As we explained in the previous article, two Chinese geologists have recently come to the conclusion that the inner core of the Earth has slowed down, and now rotates more slowly than the rest of the Earth.
Fortunately, this change in the speed of the terrestrial core hasn’t any appreciable effects on our daily life. In fact, it is thought that the core of the Earth follows a seven-decade cycle, increasing and decreasing its speed every 35 years. A stop of the Earth’s inner core was already observed in the 1970s, and there wasn’t any important consequence.
One of the effects of this decrease in the speed of the Earth’s core is that the days become a little longer.
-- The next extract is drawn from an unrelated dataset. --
Calculated properties

At the LDA+SOC level, TaVC2 (space group P-3m1) shows a D(E) averaged from about 0.2 eV below to about 0.2 eV above EF of 0.563 states/eV per atom and a mean Fermi velocity ⟨vF⟩ of 3.332 10⁵ m/s.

However, this change is unnoticeable for humans. The authors of the study (Yi Yang and Xiaodong Song) have calculated that days will be one-thousandth of a second longer than before. Despite not having any direct impact on life on the planet, it will probably require some adjustments to the most precise atomic clocks, such as introducing leap seconds.
Terrestrial deformations, and effects on the magnetic field
Another effect that the decrease in the speed of the Earth’s core could entail is the appearance of minimal deformations on the surface of the Earth. This could lead to small changes in the sea level.
Finally, the slowdown of the Earth’s core also has some effects on the magnetic field of the planet. However, these effects aren’t critical, because it is the outer core (which surrounds the inner core) that is responsible for the magnetic field of the planet. According to the researchers, these variations in the magnetic field could affect the climate of the Earth. Nevertheless, this is only a hypothesis, that future studies should confirm.
As you can see, the changes in the speed of the inner core of the Earth haven’t any noticeable effects on life on the surface or in our daily life.